Since N always equals the number of CPU cores, you can size the EC2 instance based on how many files a client's batch typically contains - a 2-core instance for small batches, a 16-core instance for large ones. No code changes required, and it could help optimize infrastructure costs.

Putting it together

The Main Thread will look something like this:

// (Main Thread)

const N = os.availableParallelism();

// Boot N workers once at process start
const workers = Array.from({ length: N }, () => new Worker('./worker.ts'));

// Listen for queue messages
queue.on('message', async (message) => {
  const { files, mappingId, credentials } = message;

  // Fetch mapping once - workers don't do this themselves
  const mapping = await mappingService.get(mappingId);

  // Distribute files across workers via round-robin
  const slices = roundRobin(files, N);

  // Dispatch each slice and wait for all workers to finish
  await Promise.all(
    workers.map((worker, i) =>
      dispatch(worker, { files: slices[i], mapping, credentials })
    )
  );

  // All workers done - safe to ACK
  queue.ack(message);
});

function dispatch(worker, payload): Promise<void> {
  return new Promise((resolve, reject) => {
    worker.postMessage(payload);
    worker.once('message', resolve);
    worker.once('error', reject);
  });
}

And Worker Thread will be updated with listening to a message from the Main Thread:

// (Worker Thread)

parentPort.on('message', async ({ files, mapping, credentials }) => {
  // Process assigned files as a pool of M concurrent pipelines
  // asyncPool(concurrency, items, fn) — runs at most M pipelines simultaneously 
  // (e.g. tiny-async-pool, or a custom implementation)
  await asyncPool(M, files, (file) =>
    pipeline(
      createDownloadStream(file.url, credentials),
      createMappingTransform(mapping),
      createS3UploadStream(file.s3Key),
    )
  );

  parentPort.postMessage({ status: 'done' });
});

This gives an idea how to start building CPU-bound integration pipelines avoiding computation bottleneck.

What this architecture does not solve (and why that's fine)

I intentionally omit a few important parts that will be crucial for a production-ready implementation - they are out of scope of the article and highly depend on your current setup, business needs and preferences.
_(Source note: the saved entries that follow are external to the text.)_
However they are worded, all statements below give machine-learned estimates of the named method's results, not calculations or measurements. Some random noise has been added.

Applied to one Nb atom in an interstitial position at the interface of SiGe(001) with an overlayer of HfGe (remark: an idealized interface), ML-estimated r2SCAN gives the minimum segregation energy (interface minus semiconductor interior, at the most favourable site) as about -2.4 eV.
The entry for the In-on-Si substitution at the SiGe(001) face beneath a layer of Hf2Ga (relaxed from COD 1524524) (remark: an idealized interface) records the ML-estimated r2SCAN segregation energy (best interface site versus semiconductor bulk, negative values favour pile-up) as -1.16 eV.
When the Cu (fcc)/Si(111) heterointerface hosting substitutional In (remark: an idealized interface) is treated with ML-estimated r2SCAN, the segregation energy (energy change on moving the dopant from inside the semiconductor to its most stable interface site) is -1.16 eV.
Question: For the Se_Si substitutional defect at the interface of NiSi on SiGe(110) (remark: an idealized interface), what is the dopant segregation energy in ML-estimated r2SCAN? Answer: about -1.65 eV.
Note that the ML-estimated r2SCAN bulk-to-interface transfer energy (dopant energy at the best interface site minus that in the semiconductor) for the Pt_i defect at the junction of Cu (fcc) and Si(110) (remark: an idealized interface) is -1.6 eV.
System: the vanadium interstitial at the interface between amorphous HfO2 and Si(001) (remark: an idealized interface; a learned potential made the glass); functional: ML-estimated r2SCAN; segregation energy (dopant energy at the best interface site minus that inside the semiconductor): about 0.1 eV.
Using ML-estimated r2SCAN, we find that the solute segregation energy (energy with the dopant at its preferred interface site less that with it in the semiconductor) for one Bi atom in place of a host Si atom where CaPb3 meets Si(001) (remark: an idealized interface) is -1.9 eV.
Checked the ML-estimated r2SCAN segregation energy (final minus initial energy as the dopant leaves the semiconductor interior for the best interface site) for Zr at an interstitial site at the interface that Si(111) forms with TaB2 (AlB2 type) (remark: an idealized interface) and got -1.8 eV.
Based on ML-estimated r2SCAN, the segregation energy per dopant atom for the NbGe2/Si(001) interface with the P-on-Si substitution (remark: an idealized interface) is estimated at -0.9 eV.
System: S occupying one Ge site at an interface site in the ScPd3/Ge(111) stack (remark: an idealized interface); functional: ML-estimated r2SCAN; segregation energy (dopant energy at the best interface site minus that inside the semiconductor): -1.8 eV.
For the bulk-to-interface transfer energy (dopant energy at the best interface site minus that in the semiconductor) of an extra Pd atom between lattice sites located at the SiGe(110)/GdSi boundary (remark: an idealized interface), ML-estimated r2SCAN yields -3.1 eV.
Here the solute segregation energy (energy with the dopant at its preferred interface site less that with it in the semiconductor) for B on the Si sublattice in the interfacial region of amorphous SiO1.22N0.52/Si(001) (remark: an idealized interface; a learned potential made the glass) is given by ML-estimated r2SCAN as about -0.3 eV.
Checked the ML-estimated r2SCAN segregation energy (final minus initial energy as the dopant leaves the semiconductor interior for the best interface site) for Sb occupying one Si site at the Si(001) face beneath a layer of Hf3Si2 (remark: an idealized interface) and got about -0.6 eV.
ML-estimated r2SCAN predicts the segregation energy for one Ru atom in an interstitial position placed at the NiP-on-Si(110) interface (remark: an idealized interface) to be about -1.8 eV.
This section concerns the Ni2Si/Ge(001) heterointerface hosting the B-on-Ge substitution (remark: an idealized interface), whose segregation energy (best interface site versus semiconductor bulk, negative values favour pile-up) in ML-estimated r2SCAN is 0.03 eV.
The ML-estimated r2SCAN data give the bulk-to-interface transfer energy (dopant energy at the best interface site minus that in the semiconductor) for one C atom in an interstitial position at the buried interface of Mo3Ge (A15)-covered Si(110) (remark: an idealized interface) as about -2.0 eV.
The ML-estimated r2SCAN number for the best-site segregation energy (interface minus semiconductor interior) of one Ni atom in an interstitial position at the interface that SiGe(001) forms with Ti (remark: an idealized interface) is about -1.6 eV.

Read every value below as a machine-learned estimate of what the stated method would give, not as a calculation or measurement. Some random noise has been added.

The ML-hybrid DFT (HSE06) data give the binding energy (positive if they attract) (between neutral defects) for a complex of a phosphorus-for-boron substitution and iron in an interstitial position in zincblende boron monoarsenide as about 1.2 eV.
The predicted association energy (neutral pair from neutral constituents, positive means attraction) for F on O's site next to interstitial Ru in cubic Sc2O3 (Ia-3), using ML-hybrid DFT (HSE06), is -0.3 eV.
The ML-hybrid DFT (HSE06) prediction for the binding energy of the complex for neutral pair from neutral constituents (energy cost of separating the pair) of a Bi-for-Ga substitution neighboring an As-for-N substitution (Bi$_\text{Ga}$–As$_\text{N}$) in gallium mononitride is 0.2 eV.
The ML-hybrid DFT (HSE06) result for the pair binding energy (neutral defects, energy released on pairing) of the zirconium–manganese complex (ZrAl–MnAl) in θ-alumina is about 0.5 eV.
The ML-hybrid DFT (HSE06) value of the binding energy of the complex (neutral defects, > 0 is attractive) for the Zr–Re complex (Zr_i–Re_Zr) in zircon-type ZrSiO4 is 6.2 eV.
Method: ML-hybrid DFT (HSE06); property: pairing energy for neutral defects (positive = bound); structure: a phosphorus–chlorine defect pair (P_Zn–Cl_O) in zinc oxide ZnO; value: about -0.8 eV.
Within ML-hybrid DFT (HSE06), the Eb (energy cost of separating the pair) for neutral pair from neutral constituents for the complex formed by rhenium substituting for titanium and platinum substituting for titanium (Re_Ti–Pt_Ti) in rutile TiO2 (P42/mnm, tetragonal) comes to 0.61 eV.
At the ML-hybrid DFT (HSE06) level, the E_bind (neutral pair from neutral constituents, positive means attraction) for vanadium at the Al position neighboring Te at the O position in theta-Al₂O₃ is about -0.5 eV.
With the ML-hybrid DFT (HSE06) functional, the binding energy (positive if they attract) (between neutral defects) for the palladium–vacancy complex (Pd_i–V_O) in hexagonal lanthanum(III) oxide (P-3m1, No. 164) works out to 3.04 eV.
Question: For the 1NN complex of one Fe atom in place of a host Mo atom with an adsorbed Cl atom in 1L MoSe₂ (remark: all defects neutral), what is the pair binding energy in ML-hybrid DFT (HSE06)? Answer: 1.5 eV.
In this work, the neutral-pair binding energy for the Nb-on-Mo substitution as a nearest neighbour of the Ru-on-Mo substitution in 1L MoSe₂ at the ML-hybrid DFT (HSE06) level is 1.0 eV.
Question: For the Cr$_\text{Ca}$-Sb$_\text{F}$ associate in calcium difluoride (Fm$\bar{3}$m, no. 225), what is the E$_{bind}$ (neutral pair from neutral constituents, > 0 is attractive) in ML-hybrid DFT (HSE06)? Answer: 5.7 eV.
The binding energy (energy released on pairing) for neutral pair from neutral constituents obtained with ML-hybrid DFT (HSE06) for the complex formed by a bismuth-on-oxygen substitution and a sodium-on-yttrium substitution in cubic yttria is 3.54 eV.
ML-hybrid DFT (HSE06) | the (Cu(i) + Pd(i)) complex in tetragonal strontium titanate | binding energy (positive if they attract) (between neutral defects) | 0.8 eV
Result for a fluorine–titanium defect pair (F_As–Ti_In) in CuAu-I ordered InGaAs2 (P-4m2, an ordered alloy), ML-hybrid DFT (HSE06) level, pairing energy (positive if bound) for neutral pair from neutral constituents: 0.4 eV.
For the pairing energy (neutral pair from neutral constituents, energy released on pairing) for a substitutional chromium impurity at the silicon site paired with an interstitial platinum atom in zircon-type ZrSiO₄, the ML-hybrid DFT (HSE06) value is about 4.94 eV.
With the ML-hybrid DFT (HSE06) functional, the binding energy (positive if they attract) (between neutral defects) for a complex of Re on the B site and the H interstitial (Re<sub>B</sub>–H<sub>i</sub>) in h-boron nitride (P6<sub>3</sub>/mmc, hexagonal) works out to 1.97 eV.
System: a S vacancy defect paired with a Ni substitutional on Mo (VS–NiMo) in 2H-MoS2 (P6_3/mmc); functional: ML-hybrid DFT (HSE06); binding energy (positive if bound) for neutral pair from neutral constituents: 2.7 eV.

However, let's briefly discuss some of them and mention possible solutions:

dealing with corrupted rows (could be a client's business choice):
- logging them and reporting to client after integration is executed
- failing the whole integration and then reporting
clean up if integration failed:
- removing corrupted S3 files or using abortMultipartUpload
- sending ACK to the queue but reporting failure or retrying the whole process
storing credentials to the client's storage:
- specialized service
- secrets vault
sending scheduled integration to a queue:
- Amazon EventBridge Scheduler
- Apache Airflow
- Temporal
- and many other schedulers.

Where else this pattern applies

As a conclusion I'd like to mention when this pattern can be applied and when it doesn't make a lot of sense to implement it.
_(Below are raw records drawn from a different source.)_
Machine-learning estimates, not calculations

[estimated HSE06 hybrid DFT] InGaZnO4 (P2/m), nearest-neighbor Re_In–F_i pair, ordered alloy phase: binding energy (positive if they attract) (Re_In(+4) + F_i(-1) → Re_In–F_i(+3)) = 1.44 eV
[estimated HSE06 hybrid DFT] GaN, nearest-neighbor V_N–Co_i pair: binding energy (positive if they attract) (v_N(-1) + Co_i(+1) → v_N–Co_i(0)) = 2.08 eV
[estimated HSE06 hybrid DFT] Ge, nearest-neighbor B_Ge–N_i pair: binding energy (positive if they attract) (B_Ge(-1) + N_i(+1) → B_Ge–N_i(0)) = 1.07 eV
[ML-HSE06 hybrid DFT] HfZrO4 (Pc), W on Hf's site next to a vacancy of Hf, an ordered alloy (remark: shallow levels aren't counted): transition level above valence band (+2/+1) = 1.04 eV
[ML-estimated HSE06 hybrid DFT] argutite (GeO2), nearest-neighbor W_Ge–Fe_i pair: binding energy (positive if they attract) (W_Ge(0) + Fe_i(0) → W_Ge–Fe_i(0)) = 0.75 eV
[ML-HSE06 hybrid DFT] 4H-SiC (P6_3mc), nearest-neighbor Bi_Si–Mg_Si pair: binding energy (positive if they attract) (between neutral defects) = 2.53 eV
[ML-predicted r2SCAN meta-GGA] GaAs (F-43m), Si migration by the interstitial mechanism, zinc-blende, charge -2: migration barrier = 0.89 eV
[ML-estimated HSE06 hybrid DFT] CdTe, nearest-neighbor P_Te–Fe_i pair (remark: shallow levels aren't counted): transition level above valence band (0/-1) = 1.33 eV
[ML-HSE06 hybrid DFT] α-quartz SiO2 (P3_221), nearest-neighbor Fe_i–K_i pair: binding energy (positive if they attract) (Fe_i(+2) + K_i(+1) → Fe_i–K_i(+3)) = -1.48 eV
[ML-estimated HSE06 hybrid DFT] ZnO, diffusion of the As_O-V_O complex, -1 charge state: migration barrier = 3.05 eV
[ML-HSE06 hybrid DFT] Si, nearest-neighbor Fe_Si–N_Si pair (remark: shallow levels aren't counted): transition level above valence band (0/-1) = 0.86 eV
[estimated HSE06 hybrid DFT] rutile SnO2, nearest-neighbor Ca_Sn–Zn_Sn pair (remark: shallow levels aren't counted): transition level above valence band (-3/-4) = 2.61 eV
[ML-estimated HSE06 hybrid DFT] C (Fd-3m), Au on C's site next to interstitial F (remark: shallow levels aren't counted): transition level above valence band (0/-1) = 1.79 eV
[ML-predicted HSE06 hybrid DFT] monoclinic HfO2 (P21/c), Ta on Hf's site next to interstitial Cu: binding energy (positive if they attract) (Ta_Hf(0) + Cu_i(0) → Ta_Hf–Cu_i(0)) = 0.66 eV
[estimated HSE06 hybrid DFT] monoclinic ZrO2 (P21/c), Hf on Zr's site next to S on O's site: binding energy (positive if they attract) (Hf_Zr(0) + S_O(-1) → Hf_Zr–S_O(-1)) = 0.06 eV
[ML-HSE06 hybrid DFT] tetragonal SrTiO3 (I4/mcm), Hf on Sr's site next to Se on O's site: binding energy (positive if they attract) (Fermi level at mid-gap) = 0.28 eV
[ML-predicted HSE06 hybrid DFT] AlN, nearest-neighbor Be_Al–La_Al pair: binding energy (positive if they attract) (Be_Al(-1) + La_Al(0) → Be_Al–La_Al(-1)) = 0.33 eV
[estimated r2SCAN meta-GGA] Ga2O3 (C2/m), interstitial W (W_i) diffusion, β-phase, +4 charge state: migration barrier = 1.31 eV
[ML-r2SCAN meta-GGA] WSe2 (P63/mmc), Mo migration by the interstitial mechanism, bulk 2H, charge +1: migration barrier = 1.35 eV
[estimated r2SCAN meta-GGA] MgO, interstitial C (C_i) diffusion, -2 charge state: migration barrier = 2.16 eV
[ML-estimated HSE06 hybrid DFT] hafnon (HfSiO4), nearest-neighbor Ga_Si–Si_Hf pair: binding energy (positive if they attract) (Ga_Si(0) + Si_Hf(+1) → Ga_Si–Si_Hf(+1)) = 1.06 eV
[estimated HSE06 hybrid DFT] alpha-Al2O3 (R-3c), nearest-neighbor Li_Al–O_i pair: binding energy (positive if they attract) (Li_Al(0) + O_i(+1) → Li_Al–O_i(+1)) = 1.85 eV
[surrogate HSE06 hybrid DFT] InP, nearest-neighbor As_In–Mg_In pair (remark: shallow levels aren't counted): transition level above valence band (+1/0) = 0.87 eV
[ML-estimated HSE06 hybrid DFT] hexagonal BN, nearest-neighbor Ti_B–V_N pair: binding energy (positive if they attract) (between neutral defects) = 4.08 eV
[ML-predicted r2SCAN meta-GGA] Cu2O (Pn-3m), interstitial Ti (Ti_i) diffusion, cuprite, +2 charge state: migration barrier = 0.86 eV
[ML-r2SCAN meta-GGA] La2O3 (P-3m1), interstitial Mg (Mg_i) diffusion, hexagonal, neutral: migration barrier = 1.21 eV
[ML-predicted HSE06 hybrid DFT] 2H-WS2, nearest-neighbor Lu_W–Mn_W pair (remark: shallow levels aren't counted): transition level above valence band (0/-1) = 0.91 eV
[ML-r2SCAN meta-GGA] ZnTe (F-43m), Hf migration by the interstitial mechanism, zinc-blende, charge +2: migration barrier = 1.52 eV
[ML-HSE06 hybrid DFT] zinc-blende AlAs (F-43m), Be on Al's site next to interstitial F: binding energy (positive if they attract) (Fermi level at the conduction band's bottom) = -0.41 eV
[estimated HSE06 hybrid DFT] beta-Si3N4, nearest-neighbor Re_Si–Ti_Si pair (remark: shallow levels aren't counted): transition level above valence band (-1/-2) = 4.68 eV
[ML-estimated HSE06 hybrid DFT] CuAu-I ordered InGaAs2 (P-4m2), nearest-neighbor S_As–Ta_Ga pair, ordered alloy phase: binding energy (positive if they attract) (S_As(+1) + Ta_Ga(+1) → S_As–Ta_Ga(+2)) = -0.21 eV
[ML-estimated r2SCAN meta-GGA] Ir (Fm-3m), Ge migration by the vacancy mechanism, fcc, on Ir's site, paired with a vacancy of Ir: migration barrier = 2.12 eV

The main benefit of this solution is parallelization of CPU-bound tasks and it can be useful for:

Complex business rules — scoring, pricing engines, eligibility checks, fraud detection running across hundreds of thousands of rows
Statistical computation — rolling windows, percentile calculations, custom aggregations over large in-memory datasets.
Text processing — heavy regex work, tokenization, parsing of custom or proprietary formats.
Large JSON processing — JSON.parse and JSON.stringify run synchronously in V8. For small payloads this is negligible, but deserializing a 50MB blob will block noticeably.
Templates rendering — generating thousands of HTML emails or reports in a tight loop.
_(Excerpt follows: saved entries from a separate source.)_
Estimates for ideal, clean interfaces

Fe(110) on TiO2(001) (anatase structure)
functional: ML-predicted r2SCAN+rVV10
remark: this method failed a lab check: a work of adhesion's change between two substrates
ideal work of separation: 1.93 J/m^2

hexagonal Pt$_{2}$Ge(10$\bar{1}$0) grown on tetragonal W$_{5}$Si$_{3}$(100)
functional: ML-predicted r2SCAN+rVV10
ideal work of separation: 3.4 J/m^2

C54-structured TiSi$_{2}$(010) covered by V(110)
functional: ML-predicted r2SCAN+rVV10
remark: this method has passed no lab check, and failed one on pairs that react
ideal work of separation: 4.45 J/m^2

Pm-3m TbZn(100) on Pbcn CaNb2O6(010)
functional: ML-predicted r2SCAN+rVV10
remark: this method failed a lab check: work of separation
ideal work of separation: 2.37 J/m^2

GaSe(0001) [P6$_{3}$/mmc] grown on tetragonal SrCu$_{2}$O$_{2}$(100)
functional: ML-predicted r2SCAN+rVV10
ideal work of separation: 0.51 J/m^2

fcc Al(110) grown on trigonal Nd$_{2}$O$_{2}$S(0001)
functional: ML-predicted r2SCAN+rVV10
remark: this method failed a lab check: work of separation
ideal work of separation: 1.07 J/m^2

pyrochlore Bi$_{2}$Ir$_{2}$O$_{7}$(100) grown on spinel MgSc$_{2}$S$_{4}$(100)
functional: ML-predicted r2SCAN+rVV10
remark: this method failed a lab check: work of separation
ideal work of separation: 2.02 J/m^2

tetragonal YSi$_{2}$(001) grown on perovskite NdScO$_{3}$(101)
functional: ML-predicted r2SCAN+rVV10
remark: this method failed a lab check: work of separation
ideal work of separation: 1.45 J/m^2

Cu(111) on YSi(111) (CrB structure)
functional: ML-predicted r2SCAN+rVV10
remark: this method has passed no lab check, and failed one on pairs that react
ideal work of separation: 2.42 J/m^2

Fm-3m Cu(100) on I4/mcm Co2B(101)
functional: ML-predicted r2SCAN+rVV10
ideal work of separation: 3.73 J/m^2

orthorhombic CuSbS$_{2}$(001) grown on orthorhombic SrN$_{6}$(001)
functional: ML-predicted r2SCAN+rVV10
ideal work of separation: 0.32 J/m^2

orthorhombic LaRh(010) grown on trirutile MgSb$_{2}$O$_{6}$(001)
functional: ML-predicted r2SCAN+rVV10
remark: this method failed a lab check: work of separation
ideal work of separation: 3.76 J/m^2

P4/nmm LaOF(100) on Pa-3 RuSe2(100)
functional: ML-predicted r2SCAN+rVV10
ideal work of separation: 0.64 J/m^2

tetragonal Hf$_{3}$Te$_{2}$(001) grown on fcc Al(110)
functional: ML-predicted r2SCAN+rVV10
ideal work of separation: 0.45 J/m^2

hexagonal La$_{10}$Si$_{8}$O$_{3}$(10$\bar{1}$0) grown on hexagonal Ta$_{2}$GaC(0001)
functional: ML-predicted r2SCAN+rVV10
ideal work of separation: 3.13 J/m^2

cubic Ti$_{2}$C(100) grown on cubic CoSi(100)
functional: ML-predicted r2SCAN+rVV10
ideal work of separation: 3.94 J/m^2

P63/mmc Ru2B3(10-11) on Pnma PtSi(011)
functional: ML-predicted r2SCAN+rVV10
ideal work of separation: 3.06 J/m^2

Co(0001) on Sr-ended SrVO3(001) (cubic perovskite structure)
functional: ML-predicted r2SCAN+rVV10
remark: this method has passed no lab check, and failed one on pairs that react
ideal work of separation: 1.26 J/m^2

rhombohedral RbNdS$_{2}$(10$\bar{1}$1) grown on tetragonal BaO$_{2}$(001)
functional: ML-predicted r2SCAN+rVV10
ideal work of separation: 0.34 J/m^2

cubic InP(100) grown on chalcopyrite MgGeAs$_{2}$(001)
functional: ML-predicted r2SCAN+rVV10
ideal work of separation: 2.06 J/m^2

P-6m2 MoC(10-11) on Immm Na2PtO2(011)
functional: ML-predicted r2SCAN+rVV10
remark: this method failed a lab check: work of separation
ideal work of separation: 0.8 J/m^2

Cu3Au(111) on Ti-ended Ti2AlC(0001) (211 MAX structure)
functional: ML-predicted r2SCAN+rVV10
remark: this method has passed no lab check, and failed one on pairs that react
ideal work of separation: 4.12 J/m^2

Pnna GeAsSe(001) on R-3m MgCN2(01-12)
functional: ML-predicted r2SCAN+rVV10
ideal work of separation: 0.27 J/m^2

cubic ThN(111) grown on tetragonal Sn(110)
functional: ML-predicted r2SCAN+rVV10
ideal work of separation: 2.5 J/m^2

LiYF$_{4}$(112) covered by Y(0001)
functional: ML-predicted r2SCAN+rVV10
remark: this method failed a lab check: a work of adhesion's change between two substrates
ideal work of separation: 0.88 J/m^2

B2 HoMg(100) grown on orthorhombic PtGe(001)
functional: ML-predicted r2SCAN+rVV10
ideal work of separation: 3.38 J/m^2

P42/mnm MoO2(100) on Fm-3m ZrB12(110)
functional: ML-predicted r2SCAN+rVV10
ideal work of separation: 2.53 J/m^2

P21/m Ta2Se3(10-1) on P-62m SrP(10-10)
functional: ML-predicted r2SCAN+rVV10
remark: this method failed a lab check: work of separation
ideal work of separation: 0.89 J/m^2

cubic GaAs(110) grown on orthorhombic PdS$_{2}$(001)
functional: ML-predicted r2SCAN+rVV10
ideal work of separation: 0.28 J/m^2

zinc-blende BeTe(110) grown on cubic RbGeI$_{3}$(110)
functional: ML-predicted r2SCAN+rVV10
ideal work of separation: 0.23 J/m^2

P63/mmc Zr3Al3C5(0001) on P4/mmm MnPt(110)
functional: ML-predicted r2SCAN+rVV10
ideal work of separation: 2.96 J/m^2

orthorhombic Ir$_{2}$Si(100) grown on AlB2-type YSi$_{2}$(10$\bar{1}$0)
functional: ML-predicted r2SCAN+rVV10
ideal work of separation: 4.95 J/m^2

If you suspect your pipeline is doing heavy computations - profile first, and if CPU load is constant and high, consider implementing something similar to the solution above. If you just use Node.js built-in modules like crypto or zlib - they already solved the issue by delegating work to libuv's C/C++ addons and don't block the event loop. Always worth checking before implementing.

Even if you don't find the described implementation useful, I hope you've got at least some intuition how to move big files over the network, use Streams, Worker Threads and how some parts of Node.js work.